Are there rules for distinguishing 'P.P. adjectives' from 'P.P. verbs' for all sentences?
No. In fact, your second example ("The window is broken") is ambiguous. The "stative passive" reading with a participial adjective is certainly more common, but an "eventive passive" (regular passive) reading with a past participle is also possible, given appropriate context: "The security camera footage shows part of the event. […] At 1:13 AM, the window is broken by a projectile arriving from off-camera — apparently a thrown rock."
Can all 'P.P. verbs' be used as 'P.P. adjectives'? (For example: The word 'cleaned' as an adjective)
If the verb is transitive, then, probably; it's a common enough pattern that if you have a good reason (in a given context) to use a given participle as an adjective, then your audience will probably be able to follow you.
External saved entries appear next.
| Formula | Space group | System | measured | Theory | Remark | Result |
|---|---|---|---|---|---|---|
| orthorhombic Zr₄CN₃ | Cmmm | - | - | LDA | - | density of states within about 0.2 eV of the Fermi level 0.270 states/eV per atom |
| cubic ZrCu | Pm3̄m | -0.8% uniaxial deformation along [110] | - | PBE | - | density of states within about 0.2 eV of the Fermi level 1.279 states/eV per atom; mean Fermi velocity 3.026 10⁵ m/s; spin polarisation near the Fermi level -8.10 %; largest spin moment on one atom 0.167 μB; energy relative to the unstrained cell 0.381 meV/atom; uniaxial stress, positive in tension -0.708 GPa |
| hexagonal TaVSe₄ | P6̄m2 | - | - | LDA (VWN) | - | density of states within about 0.2 eV of the Fermi level 0.757 states/eV per atom; spin polarisation near the Fermi level -18.78 %; largest spin moment on one atom 0.649 μB |
| tetragonal Ni₂BaP₂ | I4/mmm | - | - | PBEsol+SOC | - | density of states within about 0.2 eV of the Fermi level 0.738 states/eV per atom |
| tetragonal SnCuBaSe₄ | I4mm | - | - | PBE+D3 | - | density of states within about 0.2 eV of the Fermi level 0.600 states/eV per atom |
| tetragonal CuPbTe₂ | P4/mmm | - | - | PBE | doubtful | density of states within about 0.2 eV of the Fermi level 0.626 states/eV per atom; mean Fermi velocity 5.237 10⁵ m/s |
| orthorhombic iron monoboride (FeB) | Pnma | -1.5% uniaxial deformation along [100] | unstrained FeB (Pnma): ordered moment = 1.1 μB (for Fe, 4 K, magnetisation) | PBE | - | density of states within about 0.2 eV of the Fermi level 0.788 states/eV per atom; spin polarisation near the Fermi level -77.57 %; largest spin moment on one atom 1.163 μB |
| K3Sr | Pm-3m | - | - | PBEsol | - | density of states within about 0.2 eV of the Fermi level 1.049 states/eV per atom; mean Fermi velocity 5.115 10⁵ m/s |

That said, some past participles would be a stretch; even though "stand" can sometimes be transitive ("the teacher stood one student at each corner of the room"), it's hard to imagine a situation where you would describe someone as "stood" rather than "standing", simply because the latter is such a common word that you'd need a reason to avoid it.
If the verb is not transitive, then this is likely to be too much of a stretch; you can draft an intransitive verb into service as a transitive one if needed, and you can draft the past participle of a transitive verb into service as an adjective if needed, but doing both at once would probably just confuse your audience.